What the exercise asks
Find all lines below containing the string "PBEsol" and return them.

Collected data
Relaxed structures: Bi4As2Se3

In Bi4As2Se3, every As atom was replaced by P or Sb. Each began in the structure of Bi4As2Se3, and the atoms and the lattice relaxed within its symmetry.

Bi4As2Se3 (P-3m1), relaxed in PBEsol+D3(BJ) (VASP):
{"group": "P-3m1", "cell": {"a": 4.113, "c": 15.972}, "sites": [["As", "2d", "1/3", "2/3", 0.7833], ["Bi", "2c", 0, 0, 0.3342], ["Bi", "2d", "1/3", "2/3", 0.1174], ["Se", "1a", 0, 0, 0], ["Se", "2d", "1/3", "2/3", 0.4321]]}

Bi4As2Se3 (P-3m1), relaxed in r2SCAN+D4 (VASP):
{"group": "P-3m1", "cell": {"a": 4.176, "c": 16.784}, "sites": [["As", "2d", "1/3", "2/3", 0.7909], ["Bi", "2c", 0, 0, 0.3256], ["Bi", "2d", "1/3", "2/3", 0.115], ["Se", "1a", 0, 0, 0], ["Se", "2d", "1/3", "2/3", 0.4166]]}

Bi4As2Se3 (P-3m1), relaxed in LDA (CP2K):
{"group": "P-3m1", "cell": {"a": 4.142, "c": 16.117}, "sites": [["As", "2d", "1/3", "2/3", 0.7848], ["Bi", "2c", 0, 0, 0.333], ["Bi", "2d", "1/3", "2/3", 0.1174], ["Se", "1a", 0, 0, 0], ["Se", "2d", "1/3", "2/3", 0.4297]]}

Bi4P2Se3 (P-3m1), relaxed in rVV10 (our DFT code):
{"group": "P-3m1", "cell": {"a": 4.197, "c": 16.635}, "sites": [["Bi", "2c", 0, 0, 0.3266], ["Bi", "2d", "1/3", "2/3", 0.1193], ["P", "2d", "1/3", "2/3", 0.789], ["Se", "1a", 0, 0, 0], ["Se", "2d", "1/3", "2/3", 0.4225]]}

Bi4P2Se3 (P-3m1), relaxed in r2SCAN+D3(BJ) (our DFT code):
{"group": "P-3m1", "cell": {"a": 4.109, "c": 16.613}, "sites": [["Bi", "2c", 0, 0, 0.3215], ["Bi", "2d", "1/3", "2/3", 0.1176], ["P", "2d", "1/3", "2/3", 0.792], ["Se", "1a", 0, 0, 0], ["Se", "2d", "1/3", "2/3", 0.4153]]}

Bi4P2Se3 (P-3m1), relaxed in PBEsol+D3(BJ) (VASP):
{"group": "P-3m1", "cell": {"a": 4.051, "c": 15.878}, "sites": [["Bi", "2c", 0, 0, 0.329], ["Bi", "2d", "1/3", "2/3", 0.1203], ["P", "2d", "1/3", "2/3", 0.7848], ["Se", "1a", 0, 0, 0], ["Se", "2d", "1/3", "2/3", 0.4294]]}

Bi4P2Se3 (P-3m1), relaxed in r2SCAN+D4 (VASP):
{"group": "P-3m1", "cell": {"a": 4.116, "c": 16.693}, "sites": [["Bi", "2c", 0, 0, 0.3205], ["Bi", "2d", "1/3", "2/3", 0.1173], ["P", "2d", "1/3", "2/3", 0.7928], ["Se", "1a", 0, 0, 0], ["Se", "2d", "1/3", "2/3", 0.4139]]}

Bi4P2Se3 (P-3m1), relaxed in LDA (CP2K):
{"group": "P-3m1", "cell": {"a": 4.083, "c": 16.018}, "sites": [["Bi", "2c", 0, 0, 0.328], ["Bi", "2d", "1/3", "2/3", 0.1197], ["P", "2d", "1/3", "2/3", 0.7864], ["Se", "1a", 0, 0, 0], ["Se", "2d", "1/3", "2/3", 0.427]]}

Bi4Sb2Se3 (P-3m1), relaxed in rVV10 (our DFT code):
{"group": "P-3m1", "cell": {"a": 4.394, "c": 16.978}, "sites": [["Bi", "2c", 0, 0, 0.3429], ["Bi", "2d", "1/3", "2/3", 0.1112], ["Sb", "2d", "1/3", "2/3", 0.7837], ["Se", "1a", 0, 0, 0], ["Se", "2d", "1/3", "2/3", 0.4303]]}

Bi4Sb2Se3 (P-3m1), relaxed in r2SCAN+D3(BJ) (our DFT code):
{"group": "P-3m1", "cell": {"a": 4.297, "c": 16.937}, "sites": [["Bi", "2c", 0, 0, 0.3376], ["Bi", "2d", "1/3", "2/3", 0.1101], ["Sb", "2d", "1/3", "2/3", 0.7868], ["Se", "1a", 0, 0, 0], ["Se", "2d", "1/3", "2/3", 0.4233]]}

Bi4Sb2Se3 (P-3m1), relaxed in PBEsol+D3(BJ) (VASP):
{"group": "P-3m1", "cell": {"a": 4.235, "c": 16.212}, "sites": [["Bi", "2c", 0, 0, 0.3453], ["Bi", "2d", "1/3", "2/3", 0.1114], ["Sb", "2d", "1/3", "2/3", 0.7802], ["Se", "1a", 0, 0, 0], ["Se", "2d", "1/3", "2/3", 0.4368]]}

Bi4Sb2Se3 (P-3m1), relaxed in r2SCAN+D4 (VASP):
{"group": "P-3m1", "cell": {"a": 4.304, "c": 17.012}, "sites": [["Bi", "2c", 0, 0, 0.3369], ["Bi", "2d", "1/3", "2/3", 0.1099], ["Sb", "2d", "1/3", "2/3", 0.7874], ["Se", "1a", 0, 0, 0], ["Se", "2d", "1/3", "2/3", 0.4222]]}

Bi4Sb2Se3 (P-3m1), relaxed in LDA (CP2K):
{"group": "P-3m1", "cell": {"a": 4.268, "c": 16.383}, "sites": [["Bi", "2c", 0, 0, 0.344], ["Bi", "2d", "1/3", "2/3", 0.1116], ["Sb", "2d", "1/3", "2/3", 0.7822], ["Se", "1a", 0, 0, 0], ["Se", "2d", "1/3", "2/3", 0.4346]]}

Bi4Sb2Se3 (P-3m1), held on the lattice of Bi4As2Se3, relaxed in HSE06+D3 (VASP):
{"group": "P-3m1", "cell": {"a": 4.156, "c": 16.758}, "sites": [["Bi", "2c", 0, 0, 0.3413], ["Bi", "2d", "1/3", "2/3", 0.1113], ["Sb", "2d", "1/3", "2/3", 0.7834], ["Se", "1a", 0, 0, 0], ["Se", "2d", "1/3", "2/3", 0.4302]]}

Bi4Sb2Se3 (P-3m1), held on the lattice of Bi4As2Se3, relaxed in rVV10 (our DFT code):
{"group": "P-3m1", "cell": {"a": 4.265, "c": 16.727}, "sites": [["Bi", "2c", 0, 0, 0.3449], ["Bi", "2d", "1/3", "2/3", 0.1118], ["Sb", "2d", "1/3", "2/3", 0.7808], ["Se", "1a", 0, 0, 0], ["Se", "2d", "1/3", "2/3", 0.436]]}

Bi4Sb2Se3 (P-3m1), held on the lattice of Bi4As2Se3, relaxed in r2SCAN+D3(BJ) (our DFT code):
{"group": "P-3m1", "cell": {"a": 4.169, "c": 16.707}, "sites": [["Bi", "2c", 0, 0, 0.3417], ["Bi", "2d", "1/3", "2/3", 0.1113], ["Sb", "2d", "1/3", "2/3", 0.7827], ["Se", "1a", 0, 0, 0], ["Se", "2d", "1/3", "2/3", 0.4313]]}

Bi4Sb2Se3 (P-3m1), held on the lattice of Bi4As2Se3, relaxed in PBEsol+D3(BJ) (VASP):
{"group": "P-3m1", "cell": {"a": 4.113, "c": 15.974}, "sites": [["Bi", "2c", 0, 0, 0.3468], ["Bi", "2d", "1/3", "2/3", 0.1116], ["Sb", "2d", "1/3", "2/3", 0.7778], ["Se", "1a", 0, 0, 0], ["Se", "2d", "1/3", "2/3", 0.4417]]}

Bi4Sb2Se3 (P-3m1), held on the lattice of Bi4As2Se3, relaxed in r2SCAN+D4 (VASP):
{"group": "P-3m1", "cell": {"a": 4.177, "c": 16.776}, "sites": [["Bi", "2c", 0, 0, 0.3413], ["Bi", "2d", "1/3", "2/3", 0.1113], ["Sb", "2d", "1/3", "2/3", 0.783], ["Se", "1a", 0, 0, 0], ["Se", "2d", "1/3", "2/3", 0.4306]]}

Bi4Sb2Se3 (P-3m1), held on the lattice of Bi4As2Se3, relaxed in LDA (CP2K):
{"group": "P-3m1", "cell": {"a": 4.142, "c": 16.118}, "sites": [["Bi", "2c", 0, 0, 0.3459], ["Bi", "2d", "1/3", "2/3", 0.1121], ["Sb", "2d", "1/3", "2/3", 0.7793], ["Se", "1a", 0, 0, 0], ["Se", "2d", "1/3", "2/3", 0.4401]]}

Task response
Bi4As2Se3 (P-3m1), relaxed in PBEsol+D3(BJ) (VASP):
Bi4P2Se3 (P-3m1), relaxed in PBEsol+D3(BJ) (VASP):
Bi4Sb2Se3 (P-3m1), relaxed in PBEsol+D3(BJ) (VASP):
Bi4Sb2Se3 (P-3m1), held on the lattice of Bi4As2Se3, relaxed in PBEsol+D3(BJ) (VASP):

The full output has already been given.